To celebrate its 100th birthday, SF's Fairmont is offering two nights in the penthouse for $100,000. Actually, there's more to the package: a 10-carat diamond bracelet, a Rolex watch, a gourmet dinner for 12, and a bottle of 1907 Madeira. Oh, and you get to drive a $140,000 Maserati Quattroporte during the visit. OK, so who exactly would fork over so much money for so much... well, nonsense? Yeah, yeah, rich people, I know. But they're also people who indulge simply for the sake of indulging. There's a percentage of the population that has so much money - say anything over $50 million - that they really don't know what to do with it, which is why luxury goods are doing so well. The WSJ's Robert Frank looks at new indexes being started by Merrill Lynch and Goldman Sachs that track certain high end consumer stocks. So you can buy into these indexes and feel like you're part of the incredbly wealthy.

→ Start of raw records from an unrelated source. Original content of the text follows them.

1. polar o-phase (Pca21) HfO₂ (100) film with 12 layers of metal ions and vacuum on both sides, polar along c, both faces bare: r2SCAN+rVV10 (remark: not checked against measurements; the k-mesh can miss a band edge) electron affinity E_vac − EC (bulk EC, avg. of both faces) 3.05 eV
2. CaPtGa (Pnma, orthorhombic), DFT-r2SCAN optimised structure, b0 < a0 < c0: LAK + Boltzmann transport with a constant mean free path (remark: the same calculation in r2SCAN missed its lab check; the mean Hall coefficient's sign depends on the scattering that is assumed; so anisotropic that a polycrystal's value can lie far from the mean) ordinary low-field Hall coefficient RH for B ∥ a at 295 K (negative for electrons) 1.14 ×10⁻¹⁰ m³/C, low-field ordinary Hall constant at 295 K for a field applied along the b direction (positive if hole-like) -2.45 ×10⁻¹⁰ m³/C, ordinary part of the weak-field Hall coefficient at 295 K for H//c (RH < 0 if electron-like) 0.846 ×10⁻¹⁰ m³/C, directionally averaged low-field Hall coefficient R0 at T = 295 K -0.155 ×10⁻¹⁰ m³/C
3. gas-phase electron-impact dissociative ionization e + NiOF → NiF⁺ + O + 2e: ωB97M-V//ωB97X-D3(BJ) (remark: not checked against measurements; unsure, as CCSD(T) disagrees) thermochemical threshold at 0 K 12.89 eV
4. gaseous GeCl(OH), name: chloro(hydroxo)germanium: binary-encounter-Bethe (BEB) theory on Hartree-Fock orbitals with an ωB97M-V threshold (remark: not checked against measurements) total EI cross section (12 eV) 0.204 Å², total EI cross section (15 eV) 1.14 Å², total EI cross section (20 eV) 2.99 Å², total EI cross section (30 eV) 5.53 Å², total EI cross section (50 eV) 7.54 Å², total EI cross section (70 eV) 7.94 Å²
5. CH₃C(CH₂)C(CH₃)CH₃ adsorbate on RuAl(100), Al-terminated: rev-vdW-DF2 (remark: this method missed its lab check) formation energy relative to CH₄(g) and H₂(g) 3.68 eV
6. bixbyite In2O3 (Ia-3), vacancy on In's site, S6-symmetric In site, charge -3, no free-carrier scattering, 1e20 defects/cm³: HSE06 (partly with r2SCAN force constants) + T-matrix and Boltzmann transport (remark: the same calculation in r2SCAN missed its lab check on dopants that give free carriers; the defect's scattering is probably a little low; a lower structure may have been missed; this charge state may not be the stable one) phonon thermal conductivity at 200 K 13.1 W/(m·K), phonon thermal conductivity at 400 K 7.21 W/(m·K), phonon thermal conductivity at 600 K 5.25 W/(m·K)
7. the gas-phase dissociation CoBr2⁻ → CoBr + Br⁻: ωB97M-V//ωB97X-D3(BJ) (remark: not checked against measurements) energy of dissociation at 0 K 2.89 eV
8. otherwise clean GaN(11-20), reaction CH3* + H* → CH4(g) (recombinative desorption) at two bonded surface atoms (Ga-CH3 and N-H), 1.14 nm² cell: r2SCAN+rVV10 (remark: not checked against measurements) ΔE to the non-interacting products (reaction energy) 0.92 eV, reaction energy with products still adsorbed 0.67 eV, ΔE_des of the gaseous product 0.25 eV
9. Si-terminated CoSi₂(111) with an adlayer of CH₃O, in-plane cell area 1.12 nm²: optB88-vdW//rev-vdW-DF2 (remark: not checked against measurements; the surface itself rearranges; the thin slab's top layer has slid) E_f/adsorbate (mean) at 6.3 per nm², gas references CH₄, H₂O and H₂ -0.01 eV, E_f/adsorbate (mean) at 8.1 per nm², gas references CH₄, H₂O and H₂ -0.03 eV, E_f/adsorbate (mean) at 9.0 per nm², gas references CH₄, H₂O and H₂ 0.13 eV, E_f/adsorbate (mean) at 9.9 per nm², gas references CH₄, H₂O and H₂ 0.22 eV
10. hydroxylated monoclinic ZrO2(-111), with 4.5 bridging OH per nm², reaction O-H* + HfCl4 → O-HfCl3* + HCl at a full inhibitor layer of (dimethylamino)trimethylsilane (bound by SiMe3(NMe2) + H* → SiC3H9* + C2H7N; 3.0 per nm²), 1.33 nm² cell: rev-vdW-DF2//r2SCAN+rVV10 (remark: not checked against measurements; a higher saddle may lie on the way; from a constrained structure, not a true saddle; the true top may be higher) transition-state energy relative to the separated reactants 1.05 eV, activation energy from the adsorbed state 1.35 eV, change in transition-state energy on inhibition, inhibited minus uninhibited, most favourable site on each surface 3.01 eV
11. ionization equilibrium [TaF₂(OH)₄]⁻ ⇌ H⁺ + [TaOF₂(OH)₃]²⁻ in water: ωB97M-V/SMD//B3LYP-D4 with 12 explicit outer waters plus a DLPNO-CCSD(T) correction found without them (remark: the same calculation in ωB97M-V/SMD missed its lab check; the method's mean absolute error on like measurements is 1.9 log units) negative base-10 logarithm of the acid dissociation constant at 25 °C 4.1
12. hydrogen interstitial defect in amorphous In-Ga-Zn oxide of metal composition In:Ga:Zn = 2:1:1, N = 171 atoms, sample 4, EF − E_CBM = 0, with respect to ½H₂: HSE06 (remark: a learned potential made the glass; the activation energy is too high, to judge by measurements) E_form,min + E_mig (long-range), charge +1 -0.05 eV
13. polar orthorhombic (Pca21) Hf0.5Zr0.5O2 with Gd on 12.5% of the cation sites, Ti on 6.25% of the cation sites and compensating vacancies on 3.12% of the O sites, stress-free, one quasi-random Hf13Zr13Gd4Ti2O62 cell, uniform polarization reversal with oxygen crossing the cation planes, through Pbcm: PBEsol (remark: not checked against measurements; the polar phase is strongly distorted) ferroelectric switching energy barrier 139.0 meV per formula unit, reaction energy of polarization switching, E_final − E_initial, without dopant rearrangement 39.9 meV per formula unit, ½ΔP on switching, c-axis component 69.9 μC/cm²
14. gas-phase reaction BiMe2(SMe) → BiMe2 + SMe: a collision-limit estimate on PBE0-D3(BJ) (remark: not checked against measurements) log10 of an upper bound on the high-pressure rate constant in s⁻¹ at 200 °C -6.3, log10 of an upper bound on the high-pressure rate constant in s⁻¹ at 300 °C -2.0, log10 of an upper bound on the high-pressure rate constant in s⁻¹ at 400 °C 1.0
15. amorphous TiO2 with 4.1 OH per nm², reaction C6H6N* + H2 → aniline + H* at a full inhibitor layer of aniline (bound by aniline + OH* → C6H6N* + H2O; 2.7 per nm²), 1.46 nm² cell, gas at 10 Pa: transition-state theory on r2SCAN+rVV10 (remark: this method missed its lab check on layers' densities and losses; one patch of a glass that a learned potential made) decadic logarithm of the rate constant for release of the gaseous product from the surface in s⁻¹ at 250 °C 7.5, log10 of the reactive sticking coefficient at 250 °C -13.0
16. Rh(PF₃) adsorption on Si-terminated MnP-type RhSi(011), axes ordered b < a < c: r2SCAN+rVV10//rev-vdW-DF2 (remark: the same calculation in rev-vdW-DF2 missed its lab check) ΔE_form (ref. Rh(s), HF(g), PH₃(g), H₂(g)) -2.84 eV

Still, the new crop of "blingdexes" offer further proof the wealthy are increasingly creating their own consumer economy. The number of millionaire households in the U.S. has more than doubled since 1995, according to the Federal Reserve. The total wealth held by the nation's richest 1% has increased more than 50% since 1998, to $16.7 trillion in 2004, the latest period measured by the Fed. With incomes and wealth soaring for those at the top, spending by the rich has also jumped. Mr. Kapur, in a 2005 Citigroup research note, said that the top 20% of American earners now account for between 37% and 70% of total consumption. "Today, the good life is defined by the assets you have," says Margaret Mager of Goldman Sachs, which has created the Goldman Sachs High-End Consumer Index. "It's your homes, your cars, how you look, what you wear, who you socialize with, what you eat and drink and ultimately, how important your art collection is. This is definitely fueling the growth in the luxury market and these indexes."
So far no takers on the Fairmont package. "If I had $100,000 to throw away, it's not where I'd throw it,'' Tom Callahan, president of PFK Consulting in San Francisco, told Bloomberg News.